On Fri, 15 Nov 2024, Richard Sandiford wrote:

> Richard Biener <rguent...@suse.de> writes:
> > The following ensures that peeling a single iteration for gaps is
> > sufficient by enforcing niter masking (partial vector use) given
> > we cannot (always) statically decide when the vector size isn't known.
> > The condition guarding this and thus statically giving a pass in
> > some cases for VL vectors is questionable, the patch doesn't address
> > this.
> >
> > This fixes a set of known failout from enabling
> > --param vect-force-slp=1 by default.
> >
> > Bootstrapped and tested on x86_64-unknown-linux-gnu.
> >
> >     PR tree-optimization/117558
> >     * tree-vectorizer.h (_loop_vec_info::must_use_partial_vectors_p): New.
> >     (LOOP_VINFO_MUST_USE_PARTIAL_VECTORS_P): Likewise.
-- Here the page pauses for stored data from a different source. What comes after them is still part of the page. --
CaLuAgS3 (Cmcm)
functional: ML-r2SCAN+rVV10
G: 25.0 GPa

GeK4O6Pb3 (R3)
functional: ML-r2SCAN+rVV10
G: 15.7 GPa

GaIn31O48 (R3)
functional: ML-r2SCAN meta-GGA
G: 68 GPa

Mg2PtCu8 (P4/mmm)
functional: ML-r2SCAN meta-GGA
G: 45.5 GPa

Ba6O5 (P4/mmm)
functional: ML-r2SCAN meta-GGA
G: 31.0 GPa

Mo4Na5O16Sc (P-1)
functional: ML-r2SCAN meta-GGA
G: 21.3 GPa

AgBa5Zn4 (P6_3/m)
functional: ML-r2SCAN meta-GGA
G: 8.8 GPa

B7In14La11S11Se12 (P4/mmm)
functional: ML-r2SCAN meta-GGA
G: 24.5 GPa

BeHgTe2 (P-4m2)
functional: ML-DFT (PBEsol)
G: 22.6 GPa

Ti6CuS2 (P-62m)
functional: ML-r2SCAN meta-GGA
G: 81 GPa

Sc3PdSb7 (Pnma)
functional: ML-r2SCAN meta-GGA
G: 35.4 GPa

AsSiV6 (Pm-3)
functional: ML-r2SCAN meta-GGA
G: 100 GPa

monoclinic ThPd₆CaSe₄S₄ [P2/m, #10], (100) surface plane; an ML model of the study of adsorption in HSE06 (starting from r2SCAN's structures); ΔE_ads(OH) at the HSE06 level: -0.29 eV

> >     * tree-vect-loop.cc (_loop_vec_info::_loop_vec_info): Initialize
> >     must_use_partial_vectors_p.
> >     (vect_determine_partial_vectors_and_peeling): Enforce it.
> >     (vect_analyze_loop_2): Reset before restarting.
> >     * tree-vect-stmts.cc (get_group_load_store_type): When peeling
> >     a single gap iteration cannot be determined safe statically
> >     enforce the use of partial vectors.
> 
> LGTM.  Just to make sure I understand...
> 
> > ---
> >  gcc/tree-vect-loop.cc  | 13 ++++++++++++-
> >  gcc/tree-vect-stmts.cc | 24 +++++++++++++++++++-----
> >  gcc/tree-vectorizer.h  |  4 ++++
> >  3 files changed, 35 insertions(+), 6 deletions(-)
> >
> > diff --git a/gcc/tree-vect-loop.cc b/gcc/tree-vect-loop.cc
> > index c67248e851d..18c4fa1d000 100644
> > --- a/gcc/tree-vect-loop.cc
> > +++ b/gcc/tree-vect-loop.cc
> > @@ -1059,6 +1059,7 @@ _loop_vec_info::_loop_vec_info (class loop *loop_in, 
> > vec_info_shared *shared)
> >      inner_loop_cost_factor (param_vect_inner_loop_cost_factor),
> >      vectorizable (false),
> >      can_use_partial_vectors_p (param_vect_partial_vector_usage != 0),
> > +    must_use_partial_vectors_p (false),
> >      using_partial_vectors_p (false),
> >      using_decrementing_iv_p (false),
> >      using_select_vl_p (false),
> > @@ -2679,7 +2680,10 @@ vect_determine_partial_vectors_and_peeling 
> > (loop_vec_info loop_vinfo)
> >    LOOP_VINFO_USING_PARTIAL_VECTORS_P (loop_vinfo) = false;
> >    LOOP_VINFO_EPIL_USING_PARTIAL_VECTORS_P (loop_vinfo) = false;
> >    if (LOOP_VINFO_CAN_USE_PARTIAL_VECTORS_P (loop_vinfo)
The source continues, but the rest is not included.